__Your assignment__:
Return every line of the listing, exactly as it reads.

__Supplied information__:
►

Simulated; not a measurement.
{"formula": "Ba2NiRh", "space_group": "R3m", "property": "a calculation that gave no result", "of": {"calculation": "magnetocrystalline anisotropy", "settings": {"functional": "r2SCAN", "self-consistent": false}}, "method": {"name": "magnetocrystalline anisotropy, for the crystal as relaxed in r²SCAN+rVV10", "program": "dft"}, "caution": "The crystal's structure or ground state is in some doubt; see the notes after the results.", "structure": {"cell": {"a": 4.261, "c": 25.181}, "sites": [["Ba", "3a", 0, 0, 0], ["Ba", "3a", 0, 0, 0.1621], ["Ni", "3a", 0, 0, 0.4142], ["Rh", "3a", 0, 0, 0.7478]], "relaxed_in": "r²SCAN+rVV10", "starting_structure": "a calculated one from the Open Quantum Materials Database"}, "ground_state": {"method": "r²SCAN+rVV10", "program": "dft", "energy_above_hull_meV_per_atom": 0, "magnetic_order": "ferromagnetic", "kind_of_order_is_decided_in_this_method": false}, "notes_on_the_results": {"notes": ["The anisotropy is not settled, since the spins' response to spin–orbit coupling could not be solved.", "The remaining notes are on the crystal's structure and ground state.", "The magnetic order is undecided, since a rougher run with opposed spins, which are slight within the atomic spheres, ended near or below parallel spins and wasn't followed up. DFT often gives a metal weak moments that the real one lacks, so this one's may not be real."]}, "run_times": {"this_calculation": ["r²SCAN single point with force-theorem magnetic anisotropy, stopped by an error (4 atoms, 392 k-points, spin-polarised): 28 s on 16 vCPUs (AMD EPYC)."]}}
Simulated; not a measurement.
{"formula": "CuGaS2", "space_group": "I-42d", "property": "relaxed structure and ground state", "method": {"name": "r²SCAN", "program": "ABINIT 10.8.3", "in_general": "The crystal is relaxed with density functional theory in ABINIT, a plane-wave PAW code, using r²SCAN, a meta-GGA functional, with spin. DFT starts from a learned potential's guess (PET-MAD or PET-OMat) where that lies near the starting structure, and from the starting structure too where the guess goes far. A few collinear magnetic orders are tried wherever a moment survives, and the relaxation keeps the starting symmetry unless such an order lowers it. All this is at 0 K, for perfectly ordered crystals, without zero-point energy, spin–orbit coupling, a Hubbard U or long-range dispersion forces. ABINIT's PAW files are the JTH set, which was made with PBE."}, "values": {"volume_Å3_per_atom": 18.6, "density_g_per_cm3": 4.4, "formation_energy_eV_per_atom": -0.715, "band_gap_eV": 1.23, "least_direct_gap_eV": 1.23, "magnetic_order": "none"}, "structure": {"cell": {"a": 5.322, "c": 10.51}, "sites": [["Cu", "4a", 0, 0, 0], ["Ga", "4b", 0, 0, 0.5], ["S", "8d", 0.2506, 0.25, 0.125]], "relaxed_in": "r²SCAN", "starting_structure": "a measured one from the Crystallography Open Database", "before_relaxation": {"space_group": "I-42d", "cell": {"a": 5.347, "c": 10.474}, "sites": [["Cu", "4a", 0, 0, 0], ["Ga", "4b", 0, 0, 0.5], ["S", "8d", 0.2538, 0.25, 0.125]]}}, "measured": ["Measured at an unlisted temperature: a = 5.347 Å and c = 10.474 Å (Abrahams and Bernstein, The Journal of Chemical Physics, 1973; COD 9009886). The relaxed volume is 0.6% smaller. In the measured cell, the relaxed fractional coordinates put every atom within 0.02 Å of its measured place."], "notes_on_the_results": {"notes": ["Relaxed CuGaS₂: space group I-42d, 8 atoms in the primitive cell, 18.60 Å³ per atom, 4.40 g/cm³", "Neighbours: Cu has 4 S at 2.30 Å [CuS₄ tetrahedron]. Ga has 4 S at 2.29 Å [GaS₄ tetrahedron]. S has 2 Ga at 2.29 Å and 2 Cu at 2.30 Å. The shortest Cu–Cu distance is 3.74 Å, Cu–Ga 3.74 Å and Ga–Ga 3.74 Å.", "Formation energy: −0.715 eV per atom, from fcc Cu (space group Fm-3m), α-Ga (space group Cmce) and orthorhombic S₈ (space group Fddd).", "Magnetism: no moments survive from a start with parallel spins.", "Band gap (r²SCAN): 1.23 eV, direct, at Γ."]}, "run_times": {"this_calculation": ["ABINIT, r²SCAN single point, 2 runs (8 atoms): 2.5 min (147 k-points) and 3.2 min (32 k-points, spin-polarised, light settings) on 16 vCPUs (AMD EPYC).", "The learned potential PET-OMat, finite-difference Hessian to precondition DFT's relaxation (8 atoms): 7 s on 4 vCPUs (AMD EPYC).", "ABINIT, r²SCAN relaxation (8 atoms, 32 k-points, 2 steps): 2.8 min on 16 vCPUs (AMD EPYC).", "ABINIT, r²SCAN single point with band energies (8 atoms, 75 k-points, bands at 64 k-points): 3.4 min on 16 vCPUs (AMD EPYC).", "Together these used 3.2 vCPU-hours."]}}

◄

__Result for this task__:
Simulated; not a measurement.
{"formula": "Ba2NiRh", "space_group": "R3m", "property": "a calculation that gave no result", "of": {"calculation": "magnetocrystalline anisotropy", "settings": {"functional": "r2SCAN", "self-consistent": false}}, "method": {"name": "magnetocrystalline anisotropy, for the crystal as relaxed in r²SCAN+rVV10", "program": "dft"}, "caution": "The crystal's structure or ground state is in some doubt; see the notes after the results.", "structure": {"cell": {"a": 4.261, "c": 25.181}, "sites": [["Ba", "3a", 0, 0, 0], ["Ba", "3a", 0, 0, 0.1621], ["Ni", "3a", 0, 0, 0.4142], ["Rh", "3a", 0, 0, 0.7478]], "relaxed_in": "r²SCAN+rVV10", "starting_structure": "a calculated one from the Open Quantum Materials Database"}, "ground_state": {"method": "r²SCAN+rVV10", "program": "dft", "energy_above_hull_meV_per_atom": 0, "magnetic_order": "ferromagnetic", "kind_of_order_is_decided_in_this_method": false}, "notes_on_the_results": {"notes": ["The anisotropy is not settled, since the spins' response to spin–orbit coupling could not be solved.", "The remaining notes are on the crystal's structure and ground state.", "The magnetic order is undecided, since a rougher run with opposed spins, which are slight within the atomic spheres, ended near or below parallel spins and wasn't followed up. DFT often gives a metal weak moments that the real one lacks, so this one's may not be real."]}, "run_times": {"this_calculation": ["r²SCAN single point with force-theorem magnetic anisotropy, stopped by an error (4 atoms, 392 k-points, spin-polarised): 28 s on 16 vCPUs (AMD EPYC)."]}}
Simulated; not a measurement.
{"formula": "CuGaS2", "space_group": "I-42d", "property": "relaxed structure and ground state", "method": {"name": "r²SCAN", "program": "ABINIT 10.8.3", "in_general": "The crystal is relaxed with density functional theory in ABINIT, a plane-wave PAW code, using r²SCAN, a meta-GGA functional, with spin. DFT starts from a learned potential's guess (PET-MAD or PET-OMat) where that lies near the starting structure, and from the starting structure too where the guess goes far. A few collinear magnetic orders are tried wherever a moment survives, and the relaxation keeps the starting symmetry unless such an order lowers it. All this is at 0 K, for perfectly ordered crystals, without zero-point energy, spin–orbit coupling, a Hubbard U or long-range dispersion forces. ABINIT's PAW files are the JTH set, which was made with PBE."}, "values": {"volume_Å3_per_atom": 18.6, "density_g_per_cm3": 4.4, "formation_energy_eV_per_atom": -0.715, "band_gap_eV": 1.23, "least_direct_gap_eV": 1.23, "magnetic_order": "none"}, "structure": {"cell": {"a": 5.322, "c": 10.51}, "sites": [["Cu", "4a", 0, 0, 0], ["Ga", "4b", 0, 0, 0.5], ["S", "8d", 0.2506, 0.25, 0.125]], "relaxed_in": "r²SCAN", "starting_structure": "a measured one from the Crystallography Open Database", "before_relaxation": {"space_group": "I-42d", "cell": {"a": 5.347, "c": 10.474}, "sites": [["Cu", "4a", 0, 0, 0], ["Ga", "4b", 0, 0, 0.5], ["S", "8d", 0.2538, 0.25, 0.125]]}}, "measured": ["Measured at an unlisted temperature: a = 5.347 Å and c = 10.474 Å (Abrahams and Bernstein, The Journal of Chemical Physics, 1973; COD 9009886). The relaxed volume is 0.6% smaller. In the measured cell, the relaxed fractional coordinates put every atom within 0.02 Å of its measured place."], "notes_on_the_results": {"notes": ["Relaxed CuGaS₂: space group I-42d, 8 atoms in the primitive cell, 18.60 Å³ per atom, 4.40 g/cm³", "Neighbours: Cu has 4 S at 2.30 Å [CuS₄ tetrahedron]. Ga has 4 S at 2.29 Å [GaS₄ tetrahedron]. S has 2 Ga at 2.29 Å and 2 Cu at 2.30 Å. The shortest Cu–Cu distance is 3.74 Å, Cu–Ga 3.74 Å and Ga–Ga 3.74 Å.", "Formation energy: −0.715 eV per atom, from fcc Cu (space group Fm-3m), α-Ga (space group Cmce) and orthorhombic S₈ (space group Fddd).", "Magnetism: no moments survive from a start with parallel spins.", "Band gap (r²SCAN): 1.23 eV, direct, at Γ."]}, "run_times": {"this_calculation": ["ABINIT, r²SCAN single point, 2 runs (8 atoms): 2.5 min (147 k-points) and 3.2 min (32 k-points, spin-polarised, light settings) on 16 vCPUs (AMD EPYC).", "The learned potential PET-OMat, finite-difference Hessian to precondition DFT's relaxation (8 atoms): 7 s on 4 vCPUs (AMD EPYC).", "ABINIT, r²SCAN relaxation (8 atoms, 32 k-points, 2 steps): 2.8 min on 16 vCPUs (AMD EPYC).", "ABINIT, r²SCAN single point with band energies (8 atoms, 75 k-points, bands at 64 k-points): 3.4 min on 16 vCPUs (AMD EPYC).", "Together these used 3.2 vCPU-hours."]}}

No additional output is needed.